Above all, you must be political. “To be apolitical is to turn one’s back on every movement in the world,” he says to the international meeting of architecture students.

And to the youth working at the Ministry of Industry—which he himself headed at the time—Guevara explained the need to “politicize the ministry.” That is the only way you can fight to change it from being a “cold, a very bureaucratic place, a nest of nit-picking bureaucrats and bores, from the minister on down, who are constantly tackling concrete tasks in order to search for new relationships and new attitudes,” he told them.
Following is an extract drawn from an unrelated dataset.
DD-r2SCANH gives Ga₂BN₂As in Imm2 a calculated band gap of 1.74 eV. BEEF-vdW predicts that NbRu₅Al₄ in P4/mmm has a calculated band gap of 0.00 eV.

Only by bringing the broadest world and class perspectives—and the most uncompromising acceptance of the laws of motion of modern history—into the most routine of tasks can you counter the depoliticizing, bureaucratizing pressures of day-to-day existence that can undermine the morale, confidence, and combativity of even the best revolutionary fighters… .

If “politicize the ministry” is one part of the answer he gives, voluntary work is another.

“Why do we emphasize voluntary work so much?” asks Guevara. “Economically it means practically nothing.” But it is “important today because these individuals are giving a part of their lives to society without expecting anything in return… . This is the first step in transforming work into what it will eventually become, as a result of the advance of technology, the advance of production, and the advance of the relations of production: an activity of a higher level, a social necessity” that we will look forward to in the way we now anticipate a Sunday off….


“To the powerful masters we represent all that is absurd, negative, irreverent, and disruptive in this America that they so despise and scorn,” Guevara told the students at the University of Havana in March 1960. But to the great mass of the people of the Americas, “we represent everything noble, sincere and combative.”

Forty years later those words continue to ring true. Guevara’s talks with young people continue to point the way forward—the way toward becoming revolutionary combatants of the highest caliber, and, in his own words, “politicians of a new type.”